Carradice: About having a degree of uncertainty when dedicating resources to influence regions, it is no different from other games when the result depends on odds. In this case, the developers added this very gamey detail of showing the odds openly, in order to help the player figure out the possible effect. Games like Star Wars: Rebellion never showed the odds when you sent characters in missions: one was to figure out.
There is so much real gambling-like stuff in modern games (loot boxes, etc) that calling anything without a sure result "gambling" misrepresents a game profoundly. So everytime you shoot in XCOM without a 100% sure result you are "gambling"?. I do not get it.

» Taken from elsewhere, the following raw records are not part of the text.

Values estimated by a neural network for possibly hypothetical materials (not first-principles results)

With ML-DFT (r2SCAN), we obtain for glassy Si$_{0.47}$Mg$_{0.45}$Ca$_{0.08}$O$_{0.997}$N$_{0.315}$ (remark: a learned potential made the glass) a static dielectric constant of 8.8.

Calculations on glassy 78.7ZnO·9.3In$_{2}$O$_{3}$·12MgO with ML-DFT (r2SCAN) (remark: a learned potential made the glass) yield a static dielectric constant of 12.6.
Estimates from a network trained on simulations for real and hypothetical materials (not simulated directly)

When trigonal Si3N4 (10-10) on a cubic Cs2SnCl6 (111) substrate is calculated with ML-r2SCAN+rVV10 (remark: this method failed a lab check), the work of interfacial separation is 0.7 J/m^2.
We ran ML-r2SCAN+rVV10 with HSE06 band edges on a Ga vacancy in tetragonal GaAgSe2 (I-42d) (Δμ at the growth limit of lowest defect ΔHf) (remark: further charges may be stable) and found that its formation energy with the Fermi level at midgap is 1.7 eV.
When Cs2LaGdS4 (P-3m1) is calculated with ML-r2SCAN+rVV10, the bulk elastic modulus is 44 GPa.
When rhombohedral BiGdCa2Se6 (R3) is calculated with ML-DFT-r2SCAN, the effective mass of electrons is 0.7 m_e.
When Mg27Sn2Te17Se7S7 (F-43m) is calculated with ML-r2SCAN+rVV10, the effective mass (holes) is 1.3 m_e.
We ran ML-DFT-r2SCAN on the (10-1) surface of BaCa5O6 (C2/m) (from the bulk band edges) and found that its ionization potential (IP) is 3.9 eV.
When CaNiO3 (P63/mmc) is calculated with ML-r2SCAN+U, the effective mass of electrons is 1.5 m_e.
When Rh2P on top of AlGaN2 (000-1) is calculated with ML-r2SCAN with HSE06 band edges (remark: this method failed a lab check), the n-type barrier height is 2.3 eV.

Surrogate-model predictions for possibly hypothetical materials (not calculations).

We ran ML-r2SCAN on LaMgRu$_{2}$Rh$_{3}$O$_{12}$ (P-1, No. 2) and found that its r2SCAN-BTE orientationally averaged lattice thermal conductivity at 300 K in the isotopically pure limit is 8 W/mK.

I guess some people like to use the word in order to throw shadow over games.
Lesser Blight Elemental: Spending resources on an activity that may or may not pay off is gambling by my definition. Referring to game mechanics, I could just call it RNG but I want to distinguish from the kind of RNG that the player is not actively involved in (e.g. procedurally generated characters, timing and composition of enemy spawns, etc.). I'm okay with the latter as long as it evens out to make for a playable game every time.
But when the game makes me roll the dice to determine whether my most basic, required actions succeed at all... yeah, I'm not okay with that. I don't like it in classic games either, even though I grew up with them. The changes to the combat system in Civ 5 were the best thing to ever happen to that series. Unfortunately western RPGs/strategy games that eschew that kind of RNG are pretty rare.
So when a character in UFO or XCOM shoots, it is all gambling for your definition. That is what I wanted to make clear. Obviously that is a very personal definition, to say the least. If we are not to misguide others and misrepresent and throw shade over this game, we would say that one prefers games without any random element involved in the result of an action taken by the player.
On the other hand, a number of players would not buy a game that is clearly offered as not finished, then publicly complain that the game is not finished and ask for a refund (not that GOG rules forbid that). Different views, possibly.